April 27, 2019
April 27, 2019
Liam has a new buddy. Aubrey’s foal arrived Monday, April 22, sometime between 10:30 and 11:00 a.m. I was riding Willis in the fields behind the barns and paddocks when I saw a long-legged tiny horse standing next to a huge bay mare in the paddock next to last year’s colt and filly. On the other side of the shelter stood another mare with a foal, so there were now two foals. Wayne was working in the paddock repairing the roof that was blown off the week before and kept glancing over toward Aubrey’s enclosure, watching. Stacie came out later and said, “Wayne, there’s a baby!” Aubrey had done it all by herself, experienced mother that she is. So much for Stacie’s sleepless nights.
Unnamed as yet, the little colt is bay with white stockings on his left front and back legs. His legs are a faded brown with a tinge of gray and he has a white blaze down the center of his nose. Another handsome fellow. Charlotte and I visited the two mares and foals yesterday in their enclosure while Curtis and some others worked on the roof. There was some question about how the two mares and foals would get along, but the four seem to be doing just fine together and the two little guys can play together and learn how to live in a herd.
This is not Aubrey’s first foal.
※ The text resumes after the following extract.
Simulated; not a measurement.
{"formula": "TaW7", "space_group": "Im-3m", "property": "a calculation that gave no result", "of": {"calculation": "the Boltzmann equation for a metal", "settings": {"spin-orbit": true, "functional": "PBEsol"}}, "method": {"name": "An attempt at harmonic phonons and their coupling to the electrons by linear response in PBEsol, with spin–orbit coupling, and then at the Boltzmann equation", "program": "dft"}, "structure": {"cell": {"a": 6.361}, "sites": [["Ta", "2a", 0, 0, 0], ["W", "6b", 0, 0.5, 0.5], ["W", "8c", 0.25, 0.25, 0.25]], "relaxed_in": "r²SCAN", "starting_structure": "an ordered model of a disordered alloy, made by putting other elements into a structure from the Materials Project or the Crystallography Open Database and relaxing it with the learned potential PET-OMat"}, "ground_state": {"method": "r²SCAN", "program": "dft", "energy_above_hull_meV_per_atom": 2, "magnetic_order": "none"}, "notes_on_the_results": {"notes": ["It was stopped before it finished."]}, "run_times": {"this_calculation": ["PBEsol single point, 2 runs (8 atoms): 6 s (9×9×9 k-mesh) and 8 s (4×4×4 k-mesh) on 4 vCPUs.", "PBEsol relaxation (8 atoms, 7×7×7 k-mesh, 5 steps): 9 s on 4 vCPUs (Intel Xeon).", "PBEsol+SOC DFPT electron–phonon coupling with its ground state, Boltzmann resistivity and Eliashberg equations, unfinished (8 atoms, 6×6×6 k-mesh, 3×3×3 q-mesh): 20 h on 60 vCPUs (Intel Xeon).", "Together these used 1200 vCPU-hours."]}}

She strolls up to Charlotte and me, her foal following her. Aubrey enjoys being petted and her baby is quite friendly. He nuzzles my hand and bites my shirt. Aubrey almost pushes him aside to get more attention. He has matted grey whiskers on his chin which make him look quite cute. At first it looked like he had gotten into something fuzzy.
Miss Mae watches us while munching on their bale of hay while Liam lies in the sun beside her. After watching Charlotte and me with Aubrey and her colt, Miss Mae walks up to us, Liam close behind. They are not so sure of us and sniff our outstretched hands before allowing us to stroke them. In minutes we are deemed safe and allowed to stroke Liam’s soft coat and give scratches. Aubrey and her little one are already grooming each other.
Last year’s filly and colt hang their heads over the fence or poke their noses through the bars, eager to grab some attention. The black filly has been handled a lot due to her rough beginning, but both seem very friendly and like attention. It’s a special thing to see a foal only a few hours old. I stand in awe watching Aubrey’s foal try out his new legs, walking as if on stilts, his fur damp and matted from his mother’s tongue. We don’t get many gifts like this in life.